The hapless spokesman for the Bankers' Federation was wrong. NIB was not alone. Now we know that AIB operated its own portfolio of 53,000 Ansbachers. The Bank of Ireland solemnly sought to leave the impression that it knew nothing of such goings-on. A week later, exploiting the inexplicable collapse of media interest, the Bank of Ireland dripped out the news that it too operated the bogus-accounts system, but refused to indicate the scale of the scam.
Why the suspension of a normal media analysis of these extraordinary events following the AIB disclosures? Why has no single Cabinet minister commented on the significance of the AIB story? A number of conclusions are inescapable. Firstly, having one's bank account raided by one's own bank is something that, quite properly, neither the media nor the government will tolerate. However, a distinctly separate reaction is provoked by revelations of stealing from the Exchequer, in the guise of tax evasion.
This produces a government black-out and a number of media “think pieces” explaining away the phenomenon in terms of the very high tax rates at the time, the need for sensitivity lest capital takes flight, the country's reputation abroad and so on.
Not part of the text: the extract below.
Sb2TeSe2 (R3m), temperature: 600, bands: hse06, carriers: electrons, doping: 19 by AMSET without the carriers' screening of phonons (r2SCAN's bands fitted to HSE06's, with spin-orbit coupling) => inverse electron lifetime due to polar phonons in the impurity-free crystal at 600 K 70.2 per ps, thermoelectric power from AMSET for 10¹⁹ electrons/cm³ at 600 K -195 uV/K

Very high tax rates should not really be enforced against people of “comfortable means” but are quite appropriate for people on middling incomes.
The minister for finance has reverted to the buttoned lip, having been scalded for his derisory dismissal of the original RTÉ story on January 23. For eight weeks thereafter, the tánaiste sat on her hands, moving to appoint an authorised officer only when word reached her that Woodward and Bernstein were about to break an even more sensational story. The second RTÉ story finally pushed her into the High Court to have an inspector appointed to investigate the substantive issues. There will, it appears, be no such investigation of AIB and “the wider industry.” Why not?
The Central Bank has made it plain that its preoccupation has been with prudential matters and not with the consumer dimension or the nature of the relationship between a bank and its customers. The discovery of revenue powers to get at the CMI names simultaneously with the second RTÉ story was “pure coincidence.”
Meanwhile, the rehabilitation of the banks' image proceeds apace. The new kid at the top of the AIB block, the able and affable Walter Coakley, made the most of a prestigious Irish Independent profiling opportunity. If you want to read about John Maughan and the Mayo team, Liverpool's fading prospects in the Premiership or AIB's philanthropic activities, including support for the arts and, notably, the “funding for a homeless boys' project,” then this profile is for you. But if you want the inside story on what is quaintly described as “the current environment (NIB et al)” then look elsewhere. Having broken this staggering story about the parallel system being run by and for the great and good of middle Ireland, the media have yet to prove that the story is not too big for them.